* _Exercise aim_
Read the page on training object detection models in Create ML, then answer these questions.
1. Which feature can be used to test a model's performance directly within the app?
2. Which two templates does the speaker say the session will look at more deeply?
3. What does a model built with image classification provide?

* _Extract_
-=-=-=-=-
Training Object Detection Models in Create ML - WWDC19 - Videos - Apple Developer

Training Object Detection Models in Create ML

Custom Core ML models for Object Detection offer you an opportunity to add some real magic to your app. Learn how the Create ML app in Xcode makes it easy to train and evaluate these models. See how you can test the model performance directly within the app by taking advantage of Continuity Camera. It's never been easier to build and deploy great Object Detection models for Core ML.

Resources
- - HD Video
  - SD Video
- Presentation Slides (PDF)
Related Videos

Tech Talks
- Improve Object Detection models in Create ML
WWDC20
- Explore Packages and Projects with Xcode Playgrounds
WWDC19
- Introducing the Create ML App
Download

Good morning. I'm Alex Brown, an Engineer in Core ML. And today, we are going to present Create ML for Object Detection. In the What's New in Machine Learning session, you were introduced to the new Create ML app. It provides a really approachable way to build custom machine learning models to add to your applications. In this session, we're going to dig a little deeper into two specific templates. Object detection, which works with images, and sound classification. Let's get started with object detection.
Object detection enables your application to identify real-world objects captured by your device's camera, and respond based on their presence, position, and relationship. You can download object detectors from the web which know the difference between broad categories of objects.
But by training a custom machine learning model on your own data, you can teach your application about the subtle differences between individual animals, hand gestures, street signs, or game tokens. If you've used machine learning with Apple before, you may already be familiar with image classification.
With image classification, you build a model which can provide a single simple description of an image.
This image we might describe as outdoors or park, or for a particular application, dog.
-=-=-=-=-
* _Source material_
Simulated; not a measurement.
{"formula": "Y8Co5", "space_group": "P2_1/c", "property": "plasma frequency and Fermi velocity", "method": {"name": "r²SCAN", "program": "The DFT code and BoltzTraP2 26.3.1", "known_error": "In our tests on 28 metals, its plasma frequencies missed the measured ones by 13% in the median and were mostly too high, most of all in the magnets Fe and FeSn, at 1.7 and 2.6 times the measured."}, "notes": ["BoltzTraP2 interpolated the bands from 1874 irreducible k-points. The sums over the Fermi surface are at 300 K, without spin–orbit coupling. The plasma frequency is Drude's, unscreened. All electrons are taken to have one mean free path λ, which isn't calculated. Correlations that make electrons heavier are left out.", "These are the figures of the magnetic order that is given, and can change much with that order.", "The remaining notes are on the crystal's structure and ground state.", "r²SCAN puts the magnetic metals Cr, Fe and Co too low in energy beside many of their compounds, so one that has been made can seem unstable, most of all where that element is among its competing phases.", "r²SCAN can give a metal moments that are too large, or that the real one lacks, and can choose the wrong order."], "structure": {"cell": {"a": 7.119, "b": 7.251, "c": 24.562, "beta": 101.61}, "sites": [["Y", "4e", -0.0025, 0.1807, 0.1656], ["Y", "4e", 0.134, 0.0157, 0.5651], ["Y", "4e", 0.1798, 0.6899, 0.197], ["Y", "4e", 0.2246, 0.1573, 0.9431], ["Y", "4e", 0.3269, 0.1807, 0.8002], ["Y", "4e", 0.307, 0.5438, 0.5828], ["Y", "4e", 0.3571, 0.686, 0.9626], ["Y", "4e", 0.478, 0.6754, 0.8249], ["Co", "4e", 0.0173, 0.6432, 0.4834], ["Co", "4e", 0.1273, 0.5216, 0.7734], ["Co", "4e", 0.1724, 0.0517, 0.364], ["Co", "4e", 0.3435, 0.0265, 0.2188], ["Co", "4e", 0.4839, 0.1079, 0.4051]], "relaxed_in": "r²SCAN", "starting_structure": "a measured one from the Crystallography Open Database"}, "values": {"plasma_frequency_eV": 0.9, "rms_fermi_velocity_1e5_m_per_s": 1.02, "resistivity_times_mean_free_path_1e-16_ohm_m2": 67.5, "lowest_plasma_frequency_eV": 0.63, "highest_plasma_frequency_eV": 1.09, "resistivity_times_mean_free_path_along_best_axis_1e-16_ohm_m2": 47.7, "resistivity_times_mean_free_path_along_worst_axis_1e-16_ohm_m2": 122}, "ground_state": {"method": "r²SCAN", "program": "dft", "energy_above_hull_meV_per_atom": 42, "magnetic_order": "antiferromagnetic"}, "notes_on_the_results": {"notes": ["The plasma frequency is 1.09 eV along b, 0.92 at 6° from a and 0.63 at 6° from the normal to the ab plane, with a root mean square of 0.90. On their own k-mesh, these sums have 0.71 states per eV and atom at the Fermi level.", "The resistivity times λ is 47.7 × 10⁻¹⁶ Ω m² along b, 65.5 at 6° from a and 122 at 6° from the normal to the ab plane, with a harmonic mean of 67.5."]}, "run_times": {"this_property": ["r²SCAN single point with band energies, 34 runs (52 atoms, 84 k-points, spin-polarised): from 6.5 min to 11 min (both of those: bands at 144 k-points) on 16 vCPUs (AMD EPYC), summing to 4.9 h.", "BoltzTraP2, band interpolation and Boltzmann transport, 5 runs (52 atoms, 56 bands): from 4 s (34 irreducible k-points) to 21 s (1,874 irreducible k-points) on 4 vCPUs, summing to 43 s.", "Together these used 78 vCPU-hours."]}}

over a hundredfold in rate. It orders 50 of 53 clearly different pairs of molecules' rates rightly, but its differences are about as far off as the measured ones are large. Against 19 etch rates of Si, Ge and their compounds, each taken as one site's barrier, it's 29 kJ/mol (31%) off, and orders only 16 of 21 clear pairs rightly, so it doesn't predict selectivities. Its 22 activation energies are 30 kJ/mol (51%) too low on average. No molecule tested an oxidation, fluoride's attack on Si, or any bond of Si or Ge but Si–O, and nothing tested HfO₂, ZrO₂, a low-k film or any III–V compound but AlN. For Si–Si and Si–H bonds, ωB97M-V's barriers are 6 kJ/mol (7%) off on average against five etch rates of silicon, in baths with no oxidant. In our own tests, three new searches in place of the one, with a slightly earlier way of choosing the path, moved 102 barriers by 4 kJ/mol (6%) on average, 13 of them by over 10, and by at most 26. Converging and vibrating the structures again in a triple-zeta basis on every atom moved 21 smaller cases' barriers by 1.2 kJ/mol (1.4%) on average, and by at most 4. The forces leave out the grid's response. Adding it, on a finer grid, moved 34 structures' free energies by 0.3 kJ/mol on average (0.4% of a typical barrier), and by at most 3.", "separate_reactants": {"about": "The zero of every level is the cluster alone at 1 mol/L, and the etchant together with its waters at 1 mol/L, each in the continuum.", "cluster": {"centre": "Si2", "centre's_charge": 1.7, "centre's_neighbours": [{"atoms": "Si2–Si5", "group": "SiH₃, which leaves", "length_ang": 2.333, "bond_order": 0.93, "charge": 0.36}, {"atoms": "Si2–F1", "group": "F", "length_ang": 1.603, "bond_order": 0.65, "charge": -0.58, "hydrogen_bonds_accepted": 0, "angle_from_the_leaving_atom": 114}, {"atoms": "Si2–F3", "group": "F", "length_ang": 1.603, "bond_order": 0.65, "charge": -0.58, "hydrogen_bonds_accepted": 0, "angle_from_the_leaving_atom": 114}, {"atoms": "Si2–F4", "group": "F", "length_ang": 1.603, "bond_order": 0.65, "charge": -0.58, "hydrogen_bonds_accepted": 0, "angle_from_the_leaving_atom": 114}], "highest_filled_eV": -11.341, "lowest_empty_eV": 0.839}, "etchant_with_its_waters": {"molecules": "HF₂⁻ + 3 H₂O", "highest_filled_eV": -11.101}}, "mechanism": "associative: the centre takes a new group, and the bond breaks afterwards", "lowest_path_found": [{"point": "the reactants' complex", "molecules": "Si₂H₃F₃ + HF₂⁻ + 3 H₂O", "free_energy_at_25_C_kJ_per_mol": {"ωB97M-V": 13.0, "PBE0-D3(BJ)": 25.0, "r²SCAN-D4": 14.6, "LC-ωPBE-D3(BJ)": 21.1, "CCSD(T)": 20.1, "ωB97M-V in C-PCM": 18.3}, "energy_without_thermal_terms_by_ωB97M-V_kJ_per_mol": -37.2, "centre": "Si2", "centre's_charge": 1.65, "centre's_neighbours": [{"atoms": "Si2–Si5", "group": "SiH₃, which leaves", "length_ang": 2.318, "bond_order": 0.94, "charge": 0.37}, {"atoms": "Si2–F1", "group": "F", "length_ang": 1.626, "bond_order": 0.6, "charge": -0.6, "hydrogen_bonds_accepted": 0, "angle_from_the_leaving_atom": 109}, {"atoms": "Si2–F3", "group": "F", "length_ang": 1.608, "bond_order": 0.64, "charge": -0.58, "hydrogen_bonds_accepted": 0, "angle_from_the_leaving_atom": 123}, {"atoms": "Si2–F4", "group": "F", "length_ang": 1.615, "bond_order": 0.62, "charge": -0.59, "hydrogen_bonds_accepted": 0, "angle_from_the_leaving_atom": 114}]}, {"point": "saddle 1", "what": "Between the two ends of its descents, Si2–F7 forms.", "unstable_mode_per_cm": "136i", "that_mode_mostly_changes": ["Si2–F7"], "free_energy_at_25_C_kJ_per_mol": {"ωB97M-V": 12.6, "PBE0-D3(BJ)": 25.2, "r²SCAN-D4": 15.4, "LC-ωPBE-D3(BJ)": 21.1, "CCSD(T)": 19.6, "ωB97M-V in C-PCM": 18.5}, "energy_without_thermal_terms_by_ωB97M-V_kJ_per_mol": -39.9, "note": "By ωB97M-V, with the thermal terms, it lies under a neighbouring minimum, and so is no barrier from that side.", "centre": "Si2", "centre's_charge": 1.65, "centre's_neighbours": [{"atoms": "Si2–Si5", "group": "SiH₃, which leaves", "length_ang": 2.32, "bond_order": 0.93, "charge": 0.35}, {"atoms": "Si2–F1", "group": "F", "length_ang": 1.617, "bond_order": 0.62, "charge": -0.59, "hydrogen_bonds_accepted": 0, "angle_from_the_leaving_atom": 117}, {"atoms": "Si2–F3", "group": "F", "length_ang": 1.638, "bond_order": 0.58, "charge": -0.61, "hydrogen_bonds_accepted": 0, "angle_from_the_leaving_atom": 105}, {"atoms": "Si2–F4", "group": "F", "length_ang": 1.612, "bond_order": 0.63, "charge": -0.58, "hydrogen_bonds_accepted": 0, "angle_from_the_leaving_atom": 124}, {"atoms": "Si2–F7", "group": "F", "length_ang": 2.29, "bond_order": 0.17, "charge": -0.6, "hydrogen_bonds_accepted": 2, "angle_from_the_leaving_atom": 76}]}, {"point": "intermediate 1", "what": "an adduct", "molecules": "Si₂H₃F₄⁻ + HF + 3 H₂O", "free_energy_at_25_C_kJ_per_mol": {"ωB97M-V": -15.1, "PBE0-D3(BJ)": -9.5, "r²SCAN-D4": -19.0, "LC-ωPBE-D3(BJ)": -7.0, "CCSD(T)": -9.3, "ωB97M-V in C-PCM": -10.7}, "energy_without_thermal_terms_by_ωB97M-V_kJ_per_mol": -79.6, "centre": "Si2", "centre's_charge": 1.67, "centre's_neighbours": [{"atoms": "Si2–Si5", "group": "SiH₃, which leaves", "length_ang": 2.345, "bond_order": 0.9, "charge": 0.3}, {"atoms": "Si2–F1", "group": "F", "length_ang": 1.699, "bond_order": 0.51, "charge": -0.65, "hydrogen_bonds_accepted": 0, "angle_from_the_leaving_atom": 94}, {"atoms": "Si2–F3", "group": "F", "length_ang": 1.65, "bond_order": 0.58, "charge": -0.59, "hydrogen_bonds_accepted": 1, "angle_from_the_leaving_atom": 124}, {"atoms": "Si2–F4", "group": "F", "length_ang": 1.652, "bond_order": 0.58, "charge": -0.58, "hydrogen_bonds_accepted": 1, "angle_from_the_leaving_atom": 124}, {"atoms": "Si2–F7", "group": "F", "length_ang": 1.746, "bond_order": 0.46, "charge": -0.62, "hydrogen_bonds_accepted": 1, "angle_from_the_leaving_atom": 88}], "imaginary_modes_counted_as_real_per_cm": ["15i"]}, {"point": "saddle 2", "what": "Between the two ends of its descents, Si2–F6 forms and H20 moves from F6 to O8.", "unstable_mode_per_cm": "171i", "that_mode_mostly_changes": ["Si2–F6", "O8–H20", "F6–H20"], "free_energy_at_25_C_kJ_per_mol": {"ωB97M-V": 2.5, "PBE0-D3(BJ)": 13.9, "r²SCAN-D4": -2.6, "LC-ωPBE-D3(BJ)": 12.9, "CCSD(T)": 17.9, "ωB97M-V in C-PCM": 9.5}, "energy_without_thermal_terms_by_ωB97M-V_kJ_per_mol": -63.6, "centre": "Si2", "centre's_charge": 1.68, "centre's_neighbours": [{"atoms": "Si2–Si5", "group": "SiH₃, which leaves", "length_ang": 2.355, "bond_order": 0.87, "charge": 0.26}, {"atoms": "Si2–F1", "group": "F", "length_ang": 1.687, "bond_order": 0.54, "charge": -0.59, "hydrogen_bonds_accepted": 1, "angle_from_the_leaving_atom": 157}, {"atoms": "Si2–F3", "group": "F", "length_ang": 1.662, "bond_order": 0.55, "charge": -0.63, "hydrogen_bonds_accepted": 0, "angle_from_the_leaving_atom": 105}, {"atoms": "Si2–F4", "group": "F", "length_ang":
-=-=-=-=-
* _Problem solution_
1. Continuity Camera.
2. Object detection and sound classification.
3. A single simple description of an image.